In Live blogging starting today at 10am EST, in what law.com called "a rare if not unprecedented Thursday session" of the US Supreme Court, the court issued a 5-4 decision in Citizens United totaling 176 pages in length for all opinions (the longest of this term and in a while...) http://www.supremecourtus.gov/opinions/09pdf/08-205.pdf
Scotusblog.com says this in live chat from the Supreme Court: "The Court's decision overturns the previously settled distinction between corporate and individual expenditures in American elections."
The five justice majority opinion, written by Kennedy, effectively declares that corporate treasury money has a constitutional right to be used in an unlimited fashion in campaign politics because it is protected by the First Amendment. This reverses approximately a century of congressional and state regulation of campaign finance. See http://www.supremecourtus.gov/opinions/09pdf/08-205.pdf
The US Supreme Court case called Austin v. Michigan (494 U.S. 652 (1990)) is overruled.
The US Supreme Court case McConnell v FEC (2003) upholding limits on independent corporate expenditures is also overruled.
Nonstop propaganda alters the will of the electorate and defeats the conditions for "free elections" which are elections free from corrupting influence, fraud, force or any other condition that prevents the true voice and will of the people from being heard. Certainly, nonstop propaganda is something that will affect and distort the true voice and will of any people.
Stevens, in partial dissent, wrote a 90 page dissent, joined by Sotomayor and Ginsburg and Breyer. Exactly what "Partial" means has to be sorted out still since this is breaking... The partial dissent by Thomas complains about the one part of the majority opinion upholding disclosure requirements. Without disclosure, the candidate contributions would be not only unlimited but effectively secret.
TECHNICALLY: The Citizens United case is reversed in part, affirmed in part, and remanded. However, the affirmed part is only as to requiring disclosure by Citizens United, the reversal is much bigger and strikes down any right on the part of the government to regulate corporations like Citizens United in any campaign activity.

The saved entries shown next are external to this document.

Computed values

r2SCAN+rVV10 predicts that RuOF₂ (#29) has a hole density of states mass of 8.8 m_e, an effective density of valence states at 300 K of 6.6e+20 per cm³ and a distance to the next valence band of its spin of 0.01 eV.

DFT-r2SCAN gives GdGeSbO₆ (#149) a field gradient Vzz (O) of -8.40 ×10²¹ V/m², a field gradient's asymmetry (O) of 0.66, a quadrupole coupling size (O) of 5.20 MHz and a highest NQR line (O) of 1.45 MHz.

DFT-r2SCAN predicts that Sc₂CoAu (#123) has a nearest neighbours (Sc–Co) of 2.75 Å and a nearest neighbours (Sc–Au) of 2.92 Å.

r2SCAN+rVV10 shifted to the HSE06 gap predicts that In₂Te₃ (#169) has a calculated onset above band gap of 0.30 eV, an onset of direct absorption at 10 per μm of 2.18 eV, a direct absorption at 589 nm of 7.3 per μm and an efficiency of an ideal solar cell 0.5 μm thick by direct absorption of 22.1 %.

DFT-r2SCAN gives W₃MnIr₄ (#139) a states at the Fermi level of 0.49 per eV per atom.

r2SCAN+rVV10 predicts that Ag₃Bi₂GeTe₆ (#12) has a mean Bader basin volume (Ag) of 20.5 Å³, a mean Bader basin volume (Bi) of 26.3 Å³, a mean Bader basin volume (Ge) of 20.4 Å³ and a mean Bader basin volume (Te) of 32.9 Å³.

DFT-r2SCAN predicts that ScAuAl (P-62c) has a reflectance (450 nm) of 52 %, a reflectance (550 nm) of 54 %, a reflectance (633 nm) of 54 % and a reflectance (650 nm) of 55 %.

r2SCAN+rVV10 predicts that Na₂CrPa₂Se₆ (#2) has a net moment of 0.00 μB/atom.

r2SCAN + SOC predicts that Cu₂FeCrO₄ (#164) has an orbital moments (spins along c, Cu) of 0.003 μB, an orbital moments (spins along c, Fe) of 0.019 μB, an orbital moments (spins along c, Cr) of -0.024 μB, an orbital moments (spins along a, Cu) of 0.005 μB, an orbital moments (spins along a, Fe) of 0.014 μB and an orbital moments (spins along a, Cr) of -0.024 μB.

DFT-r2SCAN gives YCu₄Zn₈ (#139) a resistivity times mean free path along worst axis of 12.8 ×10⁻¹⁶ Ω m².

DFT-r2SCAN predicts that K₂RhCl₂F₄ (#139) has an electron mass (in the ab plane) of 14 m_e.

DFT-r2SCAN gives Zr2GaC (R-3m) a states at the Fermi level per eV per atom of its element (Zr 4d) of 0.41, a states at the Fermi level per eV per atom of its element (Ga 4s) of 0.018, a states at the Fermi level per eV per atom of its element (Ga 4p) of 0.27 and a states at the Fermi level per eV per atom of its element (C 2p) of 0.067.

Thus, non-voters, non-citizens and non-human beings in the form of corporations, with foreign money, or mob money, or you name it, can take to the airwaves and contribute directly to candidates in an unlimited fashion. And, they are only about one vote away, perhaps two, from making these unlimited contributions SECRET so we the people don't even know WHO is talking at us so long and loud, or who's funding it...
This is a revolution against democracy, because We the People are being handcuffed and rendered helpless (by the courts) to have any kind of order in campaign finance. Rights are supposed to protect We the People from our government. Now the Supreme Court has weaponized the Constitution for use against We the People in elections of representatives to hold OUR power.
The First Amendment applies to government powers but elections of CANDIDATES are totally unique and special because they do not make law. Corporations, where they have legitimate business interests, live to fight another day. They are not harmed even by total exclusion from financing candidate campaigns. Yet the Court has opened the floodgates so that every representative can be considered bought and paid for - NO MATTER WHAT THEIR POSITION OR VOTE IS. In the probably rare event such position is progressive, it's bought and paid for by progressive rich folks...
Make no mistake: The court thinks discrimination on the source of funds is unconstitutional, but using corporate treasury funds instead of PAC donations from individual officers means Someone else's money is being used -- either consumers who didn't consent to part of the purchase price funding politics, or shareholders who are almost never consulted about political activities or lobbying: they too are compelled into forced speech against their will.
The ONLY thing preventing corporate charities from spending money on political campaigns is 501(c)(3) federal law and regulations. These are federal laws of the same status as campaign finance regulations. One really has to wonder whether this will destabilize confidence in charities as well, who may decide to spend charitable contributions on politics and then challenge any restrictions on that as unconstitutional.
The Supreme Court went way out of its way to overrule a century of regulation of corporations (and unions, as well). After oral argument in this relatively minor case, they asked for a special round of briefing on the subject of overturning Austin v. Michigan and another case. So much for the doctrine of "constitutional avoidance" which holds that cases ought to be resolved on non-constitutional grounds if possible. Legal bloggers have pointed to several ways the case could have been resolved non-constitutionally, and in nay event overturning Austin et al was not an issue raised by the original pleadings before the court.
It's all about attempting to entrench corporate rule: But now it's all in the OPEN like never before. This openness is outrageous, but it's also helpful: the Mask of corporate rule is now off.